:: What you are asked to do ::
Return all lines of the records that contain the word "substituting".

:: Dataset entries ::
• • • •

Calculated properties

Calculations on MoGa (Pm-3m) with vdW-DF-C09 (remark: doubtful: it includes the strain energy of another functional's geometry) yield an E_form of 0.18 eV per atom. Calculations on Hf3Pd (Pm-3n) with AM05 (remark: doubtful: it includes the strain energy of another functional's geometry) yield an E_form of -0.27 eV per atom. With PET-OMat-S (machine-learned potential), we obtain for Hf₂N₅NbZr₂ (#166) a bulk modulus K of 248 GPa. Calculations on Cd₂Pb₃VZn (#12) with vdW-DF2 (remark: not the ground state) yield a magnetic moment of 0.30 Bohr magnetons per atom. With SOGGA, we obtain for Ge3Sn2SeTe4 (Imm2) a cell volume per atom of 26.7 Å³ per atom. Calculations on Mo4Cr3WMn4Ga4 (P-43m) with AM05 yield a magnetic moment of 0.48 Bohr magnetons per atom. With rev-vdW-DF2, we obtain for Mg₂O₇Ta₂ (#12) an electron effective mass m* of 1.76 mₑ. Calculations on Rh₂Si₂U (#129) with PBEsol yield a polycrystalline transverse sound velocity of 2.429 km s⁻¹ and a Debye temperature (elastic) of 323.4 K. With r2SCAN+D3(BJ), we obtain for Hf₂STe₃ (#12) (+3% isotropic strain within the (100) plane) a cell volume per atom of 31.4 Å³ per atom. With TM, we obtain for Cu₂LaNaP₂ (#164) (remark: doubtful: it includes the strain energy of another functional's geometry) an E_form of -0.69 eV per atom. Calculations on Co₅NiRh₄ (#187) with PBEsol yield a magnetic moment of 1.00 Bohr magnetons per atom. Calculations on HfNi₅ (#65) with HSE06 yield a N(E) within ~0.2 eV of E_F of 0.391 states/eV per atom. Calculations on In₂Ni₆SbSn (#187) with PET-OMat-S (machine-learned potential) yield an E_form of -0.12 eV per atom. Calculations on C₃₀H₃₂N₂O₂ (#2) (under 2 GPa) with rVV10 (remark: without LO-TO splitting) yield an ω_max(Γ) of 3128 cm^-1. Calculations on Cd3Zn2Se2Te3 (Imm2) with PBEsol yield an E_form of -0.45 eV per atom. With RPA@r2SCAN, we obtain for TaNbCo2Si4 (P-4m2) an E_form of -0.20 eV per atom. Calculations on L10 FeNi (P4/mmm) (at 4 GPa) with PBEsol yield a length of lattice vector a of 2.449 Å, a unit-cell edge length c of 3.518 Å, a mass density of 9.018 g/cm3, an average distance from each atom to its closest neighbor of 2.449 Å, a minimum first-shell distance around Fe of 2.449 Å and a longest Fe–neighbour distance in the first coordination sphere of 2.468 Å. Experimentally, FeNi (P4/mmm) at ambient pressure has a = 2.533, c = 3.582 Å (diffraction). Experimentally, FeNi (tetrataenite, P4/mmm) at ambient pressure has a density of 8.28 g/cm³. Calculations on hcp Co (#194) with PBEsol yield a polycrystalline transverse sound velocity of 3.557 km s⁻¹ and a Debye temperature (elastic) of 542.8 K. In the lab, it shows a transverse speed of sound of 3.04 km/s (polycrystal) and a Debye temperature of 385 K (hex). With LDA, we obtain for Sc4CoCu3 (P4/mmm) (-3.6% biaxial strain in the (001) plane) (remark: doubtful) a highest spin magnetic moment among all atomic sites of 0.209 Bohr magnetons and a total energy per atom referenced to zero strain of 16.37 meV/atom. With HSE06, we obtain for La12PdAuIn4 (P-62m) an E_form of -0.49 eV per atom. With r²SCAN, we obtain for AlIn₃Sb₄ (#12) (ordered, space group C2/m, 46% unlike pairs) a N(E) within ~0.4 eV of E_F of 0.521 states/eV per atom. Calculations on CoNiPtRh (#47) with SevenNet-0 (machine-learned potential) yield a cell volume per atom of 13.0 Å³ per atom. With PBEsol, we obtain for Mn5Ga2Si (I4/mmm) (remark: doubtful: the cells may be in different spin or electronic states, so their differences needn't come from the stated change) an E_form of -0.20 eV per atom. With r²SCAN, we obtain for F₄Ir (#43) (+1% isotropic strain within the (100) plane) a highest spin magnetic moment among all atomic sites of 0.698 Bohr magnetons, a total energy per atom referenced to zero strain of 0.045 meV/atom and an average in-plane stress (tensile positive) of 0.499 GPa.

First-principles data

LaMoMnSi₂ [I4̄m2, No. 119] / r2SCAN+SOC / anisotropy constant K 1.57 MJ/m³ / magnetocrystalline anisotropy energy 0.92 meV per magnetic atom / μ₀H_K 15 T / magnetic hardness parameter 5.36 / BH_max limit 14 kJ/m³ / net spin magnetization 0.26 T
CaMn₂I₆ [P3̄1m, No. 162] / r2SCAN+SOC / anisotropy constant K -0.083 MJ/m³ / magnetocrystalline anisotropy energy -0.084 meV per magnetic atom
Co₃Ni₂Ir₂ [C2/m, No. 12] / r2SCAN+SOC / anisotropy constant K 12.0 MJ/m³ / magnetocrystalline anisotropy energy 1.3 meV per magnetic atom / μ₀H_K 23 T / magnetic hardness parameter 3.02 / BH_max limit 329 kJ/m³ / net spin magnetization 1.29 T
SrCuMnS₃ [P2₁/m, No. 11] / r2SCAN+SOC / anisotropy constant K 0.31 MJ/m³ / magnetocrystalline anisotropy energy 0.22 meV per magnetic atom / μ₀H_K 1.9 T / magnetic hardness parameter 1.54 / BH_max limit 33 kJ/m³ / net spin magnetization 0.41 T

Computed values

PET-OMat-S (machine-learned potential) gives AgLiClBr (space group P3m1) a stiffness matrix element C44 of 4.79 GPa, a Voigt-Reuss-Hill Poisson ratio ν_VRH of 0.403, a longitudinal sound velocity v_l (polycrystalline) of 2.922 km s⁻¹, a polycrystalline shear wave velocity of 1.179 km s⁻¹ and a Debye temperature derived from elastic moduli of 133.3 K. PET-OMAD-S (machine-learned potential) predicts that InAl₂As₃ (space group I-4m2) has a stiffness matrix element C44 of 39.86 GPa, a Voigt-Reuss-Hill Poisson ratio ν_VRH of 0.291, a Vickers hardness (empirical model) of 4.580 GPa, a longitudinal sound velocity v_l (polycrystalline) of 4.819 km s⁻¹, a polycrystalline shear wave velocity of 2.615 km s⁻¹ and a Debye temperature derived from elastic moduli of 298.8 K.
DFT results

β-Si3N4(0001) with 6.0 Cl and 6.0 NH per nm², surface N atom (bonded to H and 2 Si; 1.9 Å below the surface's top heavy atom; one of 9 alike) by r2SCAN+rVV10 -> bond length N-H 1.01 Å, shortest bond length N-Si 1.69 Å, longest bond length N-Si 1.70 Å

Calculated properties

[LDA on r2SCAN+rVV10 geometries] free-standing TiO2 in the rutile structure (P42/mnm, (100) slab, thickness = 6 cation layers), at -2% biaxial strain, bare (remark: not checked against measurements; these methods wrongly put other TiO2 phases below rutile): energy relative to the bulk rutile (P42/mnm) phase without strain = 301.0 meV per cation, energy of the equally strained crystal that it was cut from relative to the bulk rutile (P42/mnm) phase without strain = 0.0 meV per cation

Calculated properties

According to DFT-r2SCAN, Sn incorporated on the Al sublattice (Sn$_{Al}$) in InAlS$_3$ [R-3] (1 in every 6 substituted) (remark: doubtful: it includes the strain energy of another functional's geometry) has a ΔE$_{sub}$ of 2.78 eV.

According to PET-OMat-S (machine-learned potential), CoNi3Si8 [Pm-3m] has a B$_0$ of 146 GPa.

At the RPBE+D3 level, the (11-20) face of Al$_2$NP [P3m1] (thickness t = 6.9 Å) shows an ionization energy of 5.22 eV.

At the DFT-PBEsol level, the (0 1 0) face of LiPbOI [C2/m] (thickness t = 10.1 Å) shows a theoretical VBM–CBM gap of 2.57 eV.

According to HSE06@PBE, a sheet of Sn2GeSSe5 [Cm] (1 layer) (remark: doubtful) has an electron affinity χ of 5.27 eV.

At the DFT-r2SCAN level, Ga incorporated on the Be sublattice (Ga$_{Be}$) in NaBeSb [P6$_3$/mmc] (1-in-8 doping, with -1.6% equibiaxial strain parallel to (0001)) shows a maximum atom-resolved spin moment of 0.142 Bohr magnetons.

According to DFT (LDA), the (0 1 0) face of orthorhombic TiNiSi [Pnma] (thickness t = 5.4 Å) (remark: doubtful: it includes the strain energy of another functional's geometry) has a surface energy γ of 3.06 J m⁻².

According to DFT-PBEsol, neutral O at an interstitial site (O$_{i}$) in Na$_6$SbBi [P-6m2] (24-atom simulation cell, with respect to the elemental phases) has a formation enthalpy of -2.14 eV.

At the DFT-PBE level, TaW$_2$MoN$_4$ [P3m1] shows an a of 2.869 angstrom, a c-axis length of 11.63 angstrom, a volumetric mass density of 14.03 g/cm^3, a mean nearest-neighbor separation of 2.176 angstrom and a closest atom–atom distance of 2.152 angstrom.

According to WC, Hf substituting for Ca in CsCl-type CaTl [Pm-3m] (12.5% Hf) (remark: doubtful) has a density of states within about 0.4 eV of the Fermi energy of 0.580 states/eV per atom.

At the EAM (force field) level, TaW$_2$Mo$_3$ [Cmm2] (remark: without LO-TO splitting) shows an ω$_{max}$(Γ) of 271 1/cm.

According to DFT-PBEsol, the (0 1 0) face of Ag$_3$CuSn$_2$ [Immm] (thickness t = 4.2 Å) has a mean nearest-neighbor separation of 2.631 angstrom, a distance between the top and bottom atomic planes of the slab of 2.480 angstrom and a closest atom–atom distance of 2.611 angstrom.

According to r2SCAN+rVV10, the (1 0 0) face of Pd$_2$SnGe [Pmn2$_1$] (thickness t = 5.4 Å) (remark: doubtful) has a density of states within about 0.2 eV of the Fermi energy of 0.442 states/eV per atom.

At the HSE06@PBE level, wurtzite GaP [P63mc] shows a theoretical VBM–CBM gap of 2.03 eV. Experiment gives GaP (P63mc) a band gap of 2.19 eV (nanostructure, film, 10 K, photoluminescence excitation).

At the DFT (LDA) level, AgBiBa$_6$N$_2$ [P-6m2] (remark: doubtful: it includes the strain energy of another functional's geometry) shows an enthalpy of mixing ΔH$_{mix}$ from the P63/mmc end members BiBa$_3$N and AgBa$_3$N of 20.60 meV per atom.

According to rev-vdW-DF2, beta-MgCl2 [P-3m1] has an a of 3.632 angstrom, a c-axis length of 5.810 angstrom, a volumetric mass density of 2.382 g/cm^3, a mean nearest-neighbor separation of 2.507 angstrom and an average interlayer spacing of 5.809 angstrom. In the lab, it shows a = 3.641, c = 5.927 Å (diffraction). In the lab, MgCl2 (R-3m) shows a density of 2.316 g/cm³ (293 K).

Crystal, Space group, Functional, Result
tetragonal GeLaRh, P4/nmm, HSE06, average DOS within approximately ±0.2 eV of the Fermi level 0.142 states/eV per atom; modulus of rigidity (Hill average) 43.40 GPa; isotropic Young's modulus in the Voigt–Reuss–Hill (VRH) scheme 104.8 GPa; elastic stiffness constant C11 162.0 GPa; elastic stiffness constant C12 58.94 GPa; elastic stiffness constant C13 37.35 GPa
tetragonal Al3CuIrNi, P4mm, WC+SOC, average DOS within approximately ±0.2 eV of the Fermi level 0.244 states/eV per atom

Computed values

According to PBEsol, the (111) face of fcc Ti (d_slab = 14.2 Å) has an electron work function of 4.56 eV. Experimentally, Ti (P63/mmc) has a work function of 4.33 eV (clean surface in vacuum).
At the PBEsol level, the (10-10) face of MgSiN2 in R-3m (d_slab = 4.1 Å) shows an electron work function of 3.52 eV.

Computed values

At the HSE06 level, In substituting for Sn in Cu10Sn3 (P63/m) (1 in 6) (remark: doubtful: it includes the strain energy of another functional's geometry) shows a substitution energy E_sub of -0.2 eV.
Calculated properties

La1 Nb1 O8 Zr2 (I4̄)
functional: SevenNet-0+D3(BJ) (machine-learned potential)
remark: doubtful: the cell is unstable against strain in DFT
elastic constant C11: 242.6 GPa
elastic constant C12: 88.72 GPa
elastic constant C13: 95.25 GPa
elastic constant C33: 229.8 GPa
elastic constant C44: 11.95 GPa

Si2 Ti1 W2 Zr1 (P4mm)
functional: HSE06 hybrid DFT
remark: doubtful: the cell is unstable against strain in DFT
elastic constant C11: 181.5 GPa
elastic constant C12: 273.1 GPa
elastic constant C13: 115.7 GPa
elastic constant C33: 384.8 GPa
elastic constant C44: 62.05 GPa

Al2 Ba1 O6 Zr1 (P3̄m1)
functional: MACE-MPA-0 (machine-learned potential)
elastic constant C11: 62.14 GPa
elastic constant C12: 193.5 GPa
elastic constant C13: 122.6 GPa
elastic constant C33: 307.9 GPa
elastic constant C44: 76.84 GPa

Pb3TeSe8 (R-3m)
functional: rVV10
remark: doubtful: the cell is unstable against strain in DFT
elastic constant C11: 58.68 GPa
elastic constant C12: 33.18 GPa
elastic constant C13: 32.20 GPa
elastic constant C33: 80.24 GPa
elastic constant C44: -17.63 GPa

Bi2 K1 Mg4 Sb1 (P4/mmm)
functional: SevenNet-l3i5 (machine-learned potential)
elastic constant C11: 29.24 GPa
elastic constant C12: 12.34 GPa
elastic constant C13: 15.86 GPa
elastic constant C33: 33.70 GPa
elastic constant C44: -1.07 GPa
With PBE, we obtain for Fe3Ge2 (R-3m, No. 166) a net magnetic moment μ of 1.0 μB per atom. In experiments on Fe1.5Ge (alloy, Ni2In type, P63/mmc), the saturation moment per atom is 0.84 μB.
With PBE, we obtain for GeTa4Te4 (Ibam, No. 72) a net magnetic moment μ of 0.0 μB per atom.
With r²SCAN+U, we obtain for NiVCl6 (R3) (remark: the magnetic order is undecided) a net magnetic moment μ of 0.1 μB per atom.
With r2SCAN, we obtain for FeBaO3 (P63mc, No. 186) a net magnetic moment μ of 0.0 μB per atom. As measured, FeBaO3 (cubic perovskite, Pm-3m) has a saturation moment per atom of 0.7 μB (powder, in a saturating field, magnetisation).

• • • •

:: Solution for this problem ::
According to WC, Hf substituting for Ca in CsCl-type CaTl [Pm-3m] (12.5% Hf) (remark: doubtful) has a density of states within about 0.4 eV of the Fermi energy of 0.580 states/eV per atom.
At the HSE06 level, In substituting for Sn in Cu10Sn3 (P63/m) (1 in 6) (remark: doubtful: it includes the strain energy of another functional's geometry) shows a substitution energy E_sub of -0.2 eV.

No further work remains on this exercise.